Yes! That curious fugue-like moment, where her friends begin to white out, and Sumire reaches a nadir--she is all alone, with people who themselves are all alone. Of course this brush with the void happens in a McDonalds... Then, out of nowhere, she recites the opening line to her poem. It has touched her heart: it is what is there when everything else is gone.

Not just the poetry: she also remembers Harada and Taichi's words to her. These remind her of a life of dedication and purpose, an essential seriousness, which she lacks, and knows she lacks, but does not fully understand.

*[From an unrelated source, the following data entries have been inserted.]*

crystal; space group; system; theory; remark; result
In2Al (001) surface; C2/c; 8.9 Å slab; HISS; doubtful; density of states within about 0.2 eV of the Fermi energy 0.348 states/eV per atom
delafossite CuAlO2; R-3m; Re_Cu, 1 in every 16 substituted; MACE-MPA-0 (machine-learned potential); -; ΔE_sub 2.83 eV
La2Pt2Pd4B; I4/mmm; Zn_Pt, 1 in every 8 substituted; HSE06; -; density of states within about 0.4 eV of the Fermi energy 0.272 states/eV per atom
Pt7Ga2Sn (100) surface; I4/mmm; 6.1 Å slab; PBEsol; -; theoretical band gap 0.00 eV
CrB-type NbB; -; -; MS-B86bl; -; density of states within about 0.4 eV of the Fermi energy 0.237 states/eV per atom
ZnAl3 (110) surface; P4/mmm; 8.0 Å slab; HISS; doubtful: it includes the strain energy of another functional's geometry; surface formation energy 1.08 J/m^2
RbYbO2; R-3m; N substituting for O, 1 in 14; PBEsol; -; ΔE_sub 4.80 eV
La2AgGa2; C2/m; -; HSE06; -; density of states within about 0.4 eV of the Fermi energy 0.601 states/eV per atom
SnPO3F; P21/c; -; vdW-DF-cx; -; formation enthalpy -2.06 eV atom⁻¹
ordered MnP0.5As0.5; Pmn21; -; MACE-MPA-0 (machine-learned potential); without LO-TO splitting; top zone-centre optical mode 332 1/cm
ordered Hf2.5Zr0.5Co2 (110) surface; P4/mmm; 8.9 Å slab; r2SCAN; -; "mean NN distance 2.653 Å; slab thickness between the outermost nuclei 6.780 Å; minimum atomic pair distance r_min 2.540 Å"
Ni2In2Bi; P3m1; Pb_Bi, 1 in every 6 substituted; PBEsol; -; density of states within about 0.4 eV of the Fermi energy 0.489 states/eV per atom
V3Cr5; Im-3m; neutral vanadium on the Cr site (next to 8 Cr), 32-atom supercell, Cr-rich conditions; SevenNet-0 (machine-learned potential); -; energy of formation 0.11 eV
Ta2AlC; R3m; neutral Ta_i, supercell size: 28 atoms, reference: pure elements; PBEsol; doubtful: the cell, or its vacuum, may be too small for this result; energy of formation 3.17 eV
YHfNi2Al4; Amm2; (010) surface, 6.1 Å film; r2SCAN; -; work function Φ 4.18 eV
SnPo (110) surface; F-43m; 7.6 Å slab; HSE12; doubtful: this k-mesh is coarse for a metal; EA 3.82 eV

I think the point of her telling herself she needs to give up seeking the hottest guy in the school, and just get a boyfriend, and then, of having her angrily reject the speciousness of the former boyfriend's proposal to get back together, is to let us viewers know that the boyfriend motive from the previous episode, in general and as applied to Taichi, has exploded. Only, she has not yet worked out it's replacement. That's why she does go back to the club, but participates there with indifference and nonchalance.

It's only after Sumire's conversation with Kana-chan that she finally gets it. And I don't think the getting is of karuta. She accepts karuta as a necessary discipline, following Kana's words about the formal character of the poems, but that is not her main focus. I think she is motivated by an ideal of love, as it is expressed in the poems. Quadratic's point that Sumire wishes to experience what the poems have been expressing is spot on. Sumire wishes to live the life of the poems, to become a lover as described in the poems. Or put it this way: she is cultivating her life, so she can make of her life a poem that can express the full depth of her love.

The irony of all this is, as you point out, that the object of her love is incidental. Taichi is a star, but who he is actually, does not seem to be a part of Sumire's aspiration.

Of course, this is true of Taichi's aspiration for Chihaya as well. He loves her, and truly, but who she is, within her heart, is beyond him.

I think your description of Sumire as a person of deep feeling who only has superficial outlets for her passion is exactly correct. Thanks for bringing this out.